Atlanta, Ga. – “I really enjoy being an Advocate,” said Sheena Cole. “There’s a lot of kids out there who are just lost and need guidance. It definitely takes a village.”
Cole is an Advocate for Youth Advocate Programs (YAP), Inc., a national nonprofit that provides community-based alternatives to youth incarceration, out-of-home child welfare placements, congregate care facilities, and neighborhood violence. YAP is in 32 states and the District of Columbia. In Georgia, YAP has been in Chatham County for nearly a decade but in Fulton County, YAP is a new addition, launching a little more than a year ago.
Cole has been a Lead Advocate and Administrative Manager since the YAP Fulton County office’s opening. Previously, she was an Administrative Manager with YAP in Baltimore. Cole said in the time she has been with Fulton County YAP, she’s witnessed youth become more upbeat and less depressed, open up to her, and most important, trust her.
“It makes me feel like I did something,” she said. “I like having teachable moments with youth.”
YAP’s community-based alternative is a simple evidence-based model that relies on Advocates like Cole, most of them neighborhood-based, who receive special training to help program participants see their strengths and connect them to accessible tools to help them reach their educational, economic, and emotional goals. Additionally, YAP helps parents and guardians by connecting them with basic needs resources – to help them firm the youth’s foundation.
A mom herself, Cole said her relationships with youths’ parents is extremely important.
“When something happens, they call me,” Cole said of the youth participants’ parents. “Even if they need to vent, they know they can call me. Everybody talks to me, and I talk to them.”
Cole has taken her Atlanta program participants to historic and impactful places including a local Black owned gallery, the National Civil Rights Museum, Dr. Martin Luther King’s birth home and Dexter Avenue King Memorial Baptist Church, which King once led. The trips help keep youth excited and build trust.
“YAP is always open to letting us try different things to connect with the youth,” Cole said. “Some of them are so used to their own environments that they’re not used to anything outside of it.” Cole has also taken youth to neighborhood boxing classes and introduced them to documentaries they can watch at home with their families.

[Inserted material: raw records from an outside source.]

When one Kr atom in glassy Si2N2O (at one cell's bottleneck, in a ring of 6 Si, 5 N and 1 O atoms, centred 1.81 Å from the nearest atom of the undisturbed glass, closest contact Kr to N 2.46 Å, at the transition state) is calculated with r2SCAN+rVV10 (remark: a learned potential made the glass), the Bader charge of Kr is -0.03 e, the largest displacement of an atom of the glass is 0.66 Å and the strain energy of the glass is 2.45 eV.
We ran rev-vdW-DF2 on substitutional Ti at the Nb site 3.3 Å below the Si-terminated NbSi2(10-12) surface and found that its height of Ti above the clean surface's top atoms is -3.29 Å, its displacement of Ti from the lattice site is 0.01 Å, its distance from Ti to the nearest Si is 2.58 Å, its Bader charge of Ti is 1.13 e and its largest displacement of a host atom is 0.06 Å.
We ran r2SCAN ΔSCF on an In atom (with a share of the trapped electrons; neighbours O at 2.09, 2.20, 2.20 and 2.33 Å; nearest metal In at 2.75 Å; 2.15 Å from the defect) at an O vacancy holding one H (charge -1; as H on metal; the missing O was bonded to 3 In; nearest metals In at 1.7 Å, In at 2.1 Å, In at 2.3 Å, Ga at 3.0 Å and Zn at 3.1 Å) in a-In–Ga–Zn–O with cation ratio In:Ga:Zn = 4:2:3 (remark: not checked against measurements; a learned potential made the glass; it may ionize in a larger cell; metals trap two of the electrons, and in HSE06 such forms are almost never as stable as charge +1; without the cell's charged background, about 0.2 eV higher per unit of positive charge) and found that its core-level In 3d binding-energy shift (relative to its element's mean in the defect-free film) is -0.39 eV.
We ran B2GP-PLYP-D3(BJ)//ωB97X-D3(BJ) on the gas-phase dissociative ionization e⁻ + H3PO3 → HOPHO2⁺ (rearranged) + H + 2 e⁻ (parent molecule: phosphonic acid) (remark: not checked against measurements) and found that its thermochemical threshold energy at 0 K is 11.92 eV.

polar orthorhombic ZrO2 whose cation sites are 6.25% Al and 3.12% Ge, with 1.56% of the O sites vacant to compensate, zero stress, one Zr29Al2GeO63 SQS supercell, best unconstrained minimum-energy path found for switching 32 f.u.
functional: r2SCAN+rVV10
remark: not checked against measurements; the polar phase is strongly distorted; may be too low
switching barrier: 78.1 meV per formula unit

the aqueous cleavage of the Si-C bond of Si(CH2SiH3)(OH)2-CH2SiH3 (a cluster model of SiC or SiCO) by HF2⁻, 3 further explicit waters, etchant at 1 mol/L, associative path
functional: B3LYP-D4/C-PCM
remark: this method missed its lab check
Gibbs energy rise at 25 °C (between the two points that set ωB97M-V's barrier): 170.2 kJ/mol

the reaction Ti(NH2)F3* + H* → Ti(NH2)F2* + HF* on N/Ti-terminated TiN(100)
functional: harmonic transition-state theory on r2SCAN+rVV10//rev-vdW-DF2
remark: the same calculation in rev-vdW-DF2 missed its lab check on barriers; freeing the products takes more than this barrier; a reactant or product has no intact minimum
log10 of the forward rate constant in s⁻¹ (200 °C, per site at unit coverages): -14.8
log10 of the forward rate constant in s⁻¹ (300 °C, per site at unit coverages): -9.8
log10 of the forward rate constant in s⁻¹ (400 °C, per site at unit coverages): -6.3

am-InGaZnO4, O atom (bonded to 1 In and 2 Ga; 3.93 Å from the defect) at an O vacancy holding two H (charge +2; as one H on metal and a hydroxyl; the missing O was bonded to 2 In and 1 Zn; nearest metals In at 2.0 Å, In at 2.3 Å, Zn at 2.7 Å, Ga at 3.4 Å and Ga at 3.6 Å)
functional: LAK on r2SCAN geometries
remark: such values missed their lab check; a learned potential made the glass; the structure isn't a minimum in HSE06
quadrupole coupling C_Q of ¹⁷O: 3.86 MHz

missing O atom with F added, near the boundary of amorphous HfO2 on amorphous InGaZnO4, 0.0 Å from interface 1 on the amorphous HfO2 side
functional: hybrid DFT (HSE06)
remark: one site in one model; includes a wider rearrangement of the stack; a lower structure may be missing; not checked against measurements
passivation reaction energy (negative if exothermic) exchanging atoms with F2 molecules (Fermi level at mid-gap of amorphous InGaZnO4): -2.30 eV
passivation reaction energy (negative if exothermic) from HF, releasing 1/2 H2 (Fermi level at mid-gap of amorphous InGaZnO4): 0.60 eV

amorphous In2O3 with an O vacancy, 180-atom supercell, sample 4
functional: hybrid DFT (HSE06)
remark: a learned potential made the glass; not checked against measurements; the highest saddle's energy is only estimated
long-range migration barrier from the deepest site (charge +2): 1.18 eV

HfZrO4 in Pc, no. 7, zirconium vacancy (V_Zr), total spin moment of 1 μB in the -1 charge state and 0 μB in the -2 charge state
functional: DD-r2SCAN
remark: such barriers missed their lab check, and real ones can be far lower
classical capture barrier from the configuration-coordinate curves (electron capture at charge -1): 1.16 eV
Marcus capture barrier (electron capture at charge -1): 1.03 eV

aqueous conversion of [WOCl(OH)2(H2O)2] (distorted octahedral, doublet) to [WOCl(OH)2(H2O)] (square pyramidal, doublet), equation balanced using liquid H2O
functional: r2SCAN-D4/SMD//B3LYP-D4 with no outer waters
remark: not checked against measurements
standard Gibbs energy change at 25 °C: 7.4 kJ/mol

Br2 on unpassivated, bare Ir(111), coverage 0.98 per nm², reacted: split into 2 × Br (on Ir), 1 Br-Br bond opened
functional: RPBE
remark: the same calculation in r2SCAN+rVV10 missed its lab check
reactive adsorption energy from the gas (negative if exothermic): -2.49 eV

β-MoSi2, arsenic in an interstitial position (As_i), best-case growth conditions for incorporation, μ_As = -0.02 eV with the elemental standard state as zero
functional: r2SCAN with HSE06 band edges
remark: an unsure finite-size correction; a lower state may be missing; not checked against measurements
formation energy with Fermi level at valence band top (charge -1): 9.67 eV
formation energy with Fermi level in mid gap: 9.40 eV

GaN, palladium replacing gallium (Pd_Ga), total spin moment of 3 μB in the 0 charge state and 2 μB in the -1 charge state
functional: DD-r2SCAN + one-dimensional multiphonon theory with HSE06 coupling
remark: from an extrapolated curve; depends on where the coupling is taken; such values missed their lab check badly, and real capture can be far faster
direct multiphonon capture cross-section at 300 K (electron capture at charge 0): 1.5e-21 cm²

Si0.5Ge0.5(100)-(2×1) with one H per dimer atom, etch step (*Ge)2(*SiH)GeH + HF(g) + HF(g) → (*Ge)2(*SiH)GeF + HF(g) + H2(g) (HF replacing H, with a second HF as the proton's relay), surface unit cell of 1.22 nm²
functional: ωB97M-V//r2SCAN+rVV10
remark: r2SCAN+rVV10 missed its lab check on barriers; one random arrangement of the alloy
activation barrier (from the adsorbed state): 1.28 eV
transition-state energy (relative to the separated reactants): 0.77 eV
reverse barrier (from an intermediate): 1.66 eV

the reaction Al(CH3CH(CH2)CH3)2* + RuCl2(CO)3* → Al(CH3CH(CH2)CH3)2Cl* + RuCl(CO)3* on Al-terminated RuAl(100)
functional: rev-vdW-DF2
Ru-Cl distance in the transition state (breaking bond): 3.01 Å
Al-Cl distance in the transition state (forming bond): 4.16 Å
magnitude of the transition state's imaginary frequency (rigid slab): 128 cm-1
net Bader charge on the adsorbate in the transition state: -2.22 e
zero-point correction to the forward barrier: -0.04 eV

amorphous Si3N4, surface groups: 4.3 NH2/nm² + 4.3 NH/nm², reaction RuCpEt(CO)2 → Ru(C5H5)Et(CO)* + CO (RuCpEt(CO)2 = dicarbonyl(cyclopentadienyl)(ethyl)ruthenium) at a full inhibitor layer of acetic acid (bound by AcOH + NH2* → C2H3O2* + NH3; 4.3 per nm²), 1.16 nm² surface unit cell
functional: r2SCAN+rVV10
remark: not checked against measurements; its edge-sharing tetrahedra may be unusually reactive; one patch of a glass that a learned potential made; the slab has a lower form
reaction energy (from the separated reactants to the adsorbed products): 2.22 eV
reaction energy (from the separated reactants to the separated products): 2.26 eV

clean Cu(111) surface, C atom (bonded to 2 H and 2 C; one of 2 alike) of intact adsorbed BuNH2, areal coverage of 1.14 per square nanometer
functional: PBEsol ΔSCF on r2SCAN+rVV10 geometries
remark: its lab check passed, but had no case like this; the hole is probably overscreened in this small cell
core-level C 1s binding energy (from the Fermi level, calibrated to one measured line): 285.04 eV

Si(100)-p(2×2) (clean, buckled dimers), Ti atom (in I3Ti; bonded to 3 I, and to 3 Si of the surface) of reacted TiI4 (split into I3Ti (on Si) and I (on Si)), areal coverage of 0.85 per square nanometer
functional: r2SCAN ΔSCF on r2SCAN+rVV10 geometries
remark: its lab check passed, but had no case like this; its calibration, in a metal, may not carry over; other products may be lower; less sure, as electrons probably drifted into a level that the hole pulls down; less sure for a transition metal in a compound
core-level Ti 2p3/2 binding energy (from the vacuum level of the adsorbate-free surface, calibrated to one measured line): 460.15 eV

Si-H bond cleavage in SiH(GeH3)2-H (SiGe cluster model) by aqueous HF2⁻, associative pathway, 3 additional explicit waters, etchant concentration 1 mol/L
functional: PBE0-D3(BJ)/SMD//B3LYP-D4
remark: this method missed its lab check; the change with temperature is unreliable
log10 of the Eyring rate per bond in s⁻¹ (80 °C, 1 mol/L of etchant): -0.3

clean NiSi(010) slab (Miller indices referred to the Pnma cell with b shortest), Si atom (bonded to 3 Cl and Si; one of 2 alike) of intact adsorbed Si2Cl6, areal coverage of 0.89 per square nanometer
functional: PBEsol ΔSCF on r2SCAN+rVV10 geometries
remark: not checked against measurements; the thin slab distorts; the surface is metastable, as it has a lower form; at best metastable, as a reacted form is lower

Fulton County YAP Director Haasan Smith described Cole as the carburetor of the program in Atlanta, adding that all of the Atlanta Advocates have the great ability to build a rapport with youth and families, and exercise empathy and understanding when working with them.
“Sheena is always willing to help, provide assistance with staff and families, and is always searching for resources or other needs for the families we serve,” Smith said. “Her ability to balance her professional life and her life as a mother is handled by her very well; not to mention how being a mother helps her to better understand and respond to the youth we serve as well as their parents.”
For Cole, being an Advocate for youth and families with complex needs leaves her with a good feeling. It also works for her need for balance in her own life.
“Being an Advocate is unique and special,” Cole said. “Sometimes, it’s really like a 24-hour job, especially if that other parent is [struggling and] absent from the youth’s life. You have flexibility to be able to work with youth whenever they’re available.”